I saw this on an APL youtube video and decided to give it a try myself, my solution is

smallestMissingPositive ← {⌊/(⍳⌈/⍪(1∘+)⌈/⍵)~⍵}


  1. the ⍳⌈/⍪(1∘+)⌈/ part is is just all positive number up to N+1 where N is the greatest number in . Using a fork to concatenate ⍳⌈/ (a list of positive integers up to the greatest number in ) with (1∘+)⌈/ (the greatest number in plus 1)
  2. ~⍵ just takes the difference of the previous point to the original list
  3. ⌊/ then finally taking the minimum value on that list

so for ns = {-1, 1, 3, -2, 5} first we generate {1, 2, 3, 4, 5, 6} then take the difference of ns from that which is {2, 4, 6} then taking the minimum element which is 2.


Is there a way to optimize my solution further?

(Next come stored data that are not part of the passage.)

* anatase TiO2 (I4_1/amd), Mg interstitial defect: DD-RSH-CAM (remark: a lower state may be missing; this method missed its lab check on levels) photoluminescence linewidth at 300 K for recombination of a valence-band hole with the defect in charge state +1 0.71 eV
* bare monoclinic WO3(001), ordered monolayer of the thiol C11H22S (R-SH → RS* + H*, R = undec-10-enyl, H* on a surface anion), 1.84 molecules per nm², 1 per cell: optB88-vdW on rev-vdW-DF2 geometries (remark: not checked against measurements; protons moved, so the layer isn't quite the equation's product) average reaction energy per adsorbate (uncoated surface and gas as reference, negative = favourable) -2.09 eV
* amorphous HfF4, reaction Hf(HCOO)4* → Hf vacancy + Hf(HCOO)4(g) at a top Hf atom (originally bonded to 6 F), 1.39 nm² cell: RPBE//r2SCAN+rVV10 (remark: not checked against measurements; one site of one small amorphous model) E_des of the etch product 0.68 eV
* gaseous GeH2MeCl⁺, doublet, cation of: chloro(methyl)germane: ωB97X-D3(BJ) Hirshfeld partial charge on germanium 0.56 e, Hirshfeld charge per terminal H on the central Ge atom 0.03 e, net Hirshfeld charge on the Me ligand 0.34 e, Hirshfeld partial charge on chlorine 0.03 e, Hirshfeld spin on Ge 0.20, Hirshfeld spin population per terminal H on the central Ge 0.03
* hydrogenated amorphous silicon, with 10% H (modelled as H12Si108), reaction Si-Si + NH3 → Si-NH2 + H-Si of one molecule with one Si-Si bond, at one 2.45 Å bond picked for a low product, with the attacked Si bonded to 1 H and 3 Si, and the leaving Si to 4 Si at angles of 109°, 119° and 122° to the bond: r2SCAN on r2SCAN+rVV10 geometries (remark: barely checked against measurements; a learned potential made the glass; some cells of the glass have a lower form; probably about 0.2 eV too low, to judge by coupled cluster on molecules; the highest of 2 saddles; the energy may include a settling of the glass) transition state energy ETS (referenced to the free gas and pristine glass) 0.48 eV
* AlRu (Pm-3m), vacancy-mediated migration of Si, substituting for Al, as a complex with a vacant Al site: RPBE on r2SCAN geometries (remark: not checked against measurements; a structure wasn't relaxed in its final electronic state; the vacancy wasn't relaxed in its final electronic state) vacancy–solute binding energy, positive for attraction 0.02 eV
* non-crystalline In–Ga–Zn oxide with [In]:[Ga]:[Zn] = 1:3:6, O atom (neighbours Zn at 2.01 Å (which has 4 O), Ga at 2.06 Å (5 O), Zn at 2.16 Å (5 O), In at 2.21 Å (6 O)), defect-free quenched configuration #4, spectral broadening 1 eV, measured ZnO peak used as the energy calibration standard: r2SCAN with half a core hole (remark: not checked against measurements; a learned potential made the glass) O K-edge XAS peak cross-section (1st of 3 peaks) 1.28 Mb, oxygen K-edge photoabsorption cross section at peak 2 of 3 1.06 Mb, O K-edge NEXAFS cross section at the 3rd of 3 maxima 0.77 Mb
* initially clean Si(100)-p(2×2) with buckled dimers after adsorption of 5.1 F atoms per nm², removal of one surface atom as SiF2(g), in-plane supercell area: 1.18 nm2: HSE06//r2SCAN+rVV10 (remark: not checked against measurements; an upper bound) removal energy at the easiest site found, with any ligands taken from the surface 4.60 eV
* InGaZnO4 (P2/m), Pt on Ga's site, with its cations ordered, net spin 1 μB at charge +2 and 0 μB at charge +1: r2SCAN + one-dimensional multiphonon theory with HSE06 coupling (remark: one charge would lose its carrier to a band; such values missed their lab check badly, and real capture can be far faster) direct non-radiative multiphonon capture cross-section for holes at 300 K, defect initially in charge state +1 8.8e-24 cm²
* wurtzite ZnO (P63mc), Fe on Zn's site, charge +1, spin 5/2, about C3v symmetry, nucleus: Zn with 4 O at 1.95 to 2.04 Å, 3.24 Å from the atom with the most spin, mean of 3 alike: DD-PBE0 on HSE06 geometries (remark: the isotropic part lacks core polarization) isotropic hyperfine coupling constant of ⁶⁷Zn 0.34 MHz, ⁶⁷Zn anisotropic hyperfine constant b (A∥ = a + 2b) 0.19 MHz
* hybrid organosilica glass (SiCOH) with CH2 substituted for one in four bridging oxygens (simulation cell Si32C16O48H32), reaction Si-O + HBr → Si-Br + H-O of one molecule with one Si-O bond, attack on Si bonded to 4 O, cleaving one 1.62 Å bond to O that bridges 2 Si at 131°, site chosen for low product energy: PBE0-D3(BJ) on r2SCAN+rVV10 geometries (remark: barely checked against measurements; the glass is a bond-switching model; probably about 0.2 eV too low, to judge by coupled cluster on molecules; the highest of 2 saddles) transition state energy ETS (referenced to the free gas and pristine glass) 1.43 eV, barrier height from the molecule's lowest-energy configuration adjacent to the bond 1.93 eV
* amorphous Ga-Zn-O with Ga:Zn = 5:1, O atom (bonded to 3 Ga; 3.02 Å from the defect) at interstitial H (charge -1; as H on metal; nearest metals Zn at 1.7 Å, Ga at 1.7 Å, Zn at 3.1 Å, Ga at 3.2 Å and Zn at 3.2 Å): LAK on r2SCAN geometries (remark: such values missed their lab check; a learned potential made the glass; usually not the lowest form at this charge; includes a lasting rearrangement of the glass) oxygen-17 quadrupolar coupling C_Q 6.01 MHz
* vapor-phase conversion of VCl4 and Al(CH3)3 into V(CH3)Cl3 and Al(CH3)2Cl by exchange of ligands: ωB97X-D3(BJ) transition-state entropy at 298 K and 1 bar (relative to the separated reactants, doublet path) -179.2 J/(mol K), zero-point contribution to the transition-state enthalpy (relative to the separated reactants, doublet path) 5.6 kJ/mol
* free-standing HfO2 slab (parent phase: monoclinic P21/c, orientation: (001), cation layers: 7), clean slab: HSE06 on r2SCAN+rVV10 geometries (remark: not checked against measurements) surface energy per unit area (mean of both faces) 1.62 J/m2, E_rel (reference: bulk monoclinic P21/c) 379.8 meV per cation, magnitude of the vacuum-level step across the film 0.01 eV
* Cu (Fm-3m), Cl interstitial defect, p(HCl) = p(H2) = 1 bar, assuming no compound formation: RPBE on rescaled r2SCAN geometries (remark: not checked against measurements; the small cell strains the interstitial, raising its energy) log₁₀ solubility of Cl (Cl/host atomic ratio) at 100 °C -70.8, log₁₀ solubility of Cl (Cl/host atomic ratio) at 400 °C -41.5, log₁₀ solubility of Cl (Cl/host atomic ratio) at 800 °C -27.8
* gas-phase reaction ZrF(OMe)3 → Zr(OMe)3 + F: a collision-limit estimate on r2SCAN-D4//PBE0-D3(BJ) (remark: not checked against measurements) upper-bound log10 k(p→∞) at 200 °C, with k in s⁻¹ -52.8, upper-bound log10 k(p→∞) at 300 °C, with k in s⁻¹ -40.5, upper-bound log10 k(p→∞) at 400 °C, with k in s⁻¹ -31.8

  • Your initial idea is almost there, it just needs a little improvement:


    Or go full tacit smp←⊢(0∘<⌊/⍤/⊢)⍤~⍨1+0,⊢

    Let's first prove my solution is correct:

    when is empty, it gives 1. when has all numbers greater equal than 0, {⍵~⍨1+0,⍵} gives all the next numbers of that exclude the numbers already in give a ⌊/ to the result is just what we want. when are all negative numbers, it gives 1. when is a mixture of negative and positive numbers, the result is still correct.

    And if we do a bit equational reasoning,

    ⍵>0 IMPLIES {⌊/⍵~⍨⍳1+⌈/⍵} ←→ {⌊/⍵~⍨1+0,⍵}

    We can see that you don't need the iota at all!

    Still, it is obvious that you are struggling with the binding precedence of APL.

    There are a few patterns that could help:

    (XXXX)~⍵ can be written as ⍵~⍨XXXX

    (1∘+)⌈/⍵ is just 1+⌈/⍵, and ⌈/1+⌈/⍵ is equal to ⌈/1+⍵, and there is one thing you get wrong: ⍳⌈/⍪(1∘+)⌈/⍵ is not a fork train! Your original answer didn't use any tacit programming features, is just used as a nop there. Only (f g h) X with the parenthesis is the tacit train (f X) g (h X), f g h X is just plain f (g (h X)).

    The (0∘<⌊/⍤/⊢) I used is derived from the base form ⊢⍤/.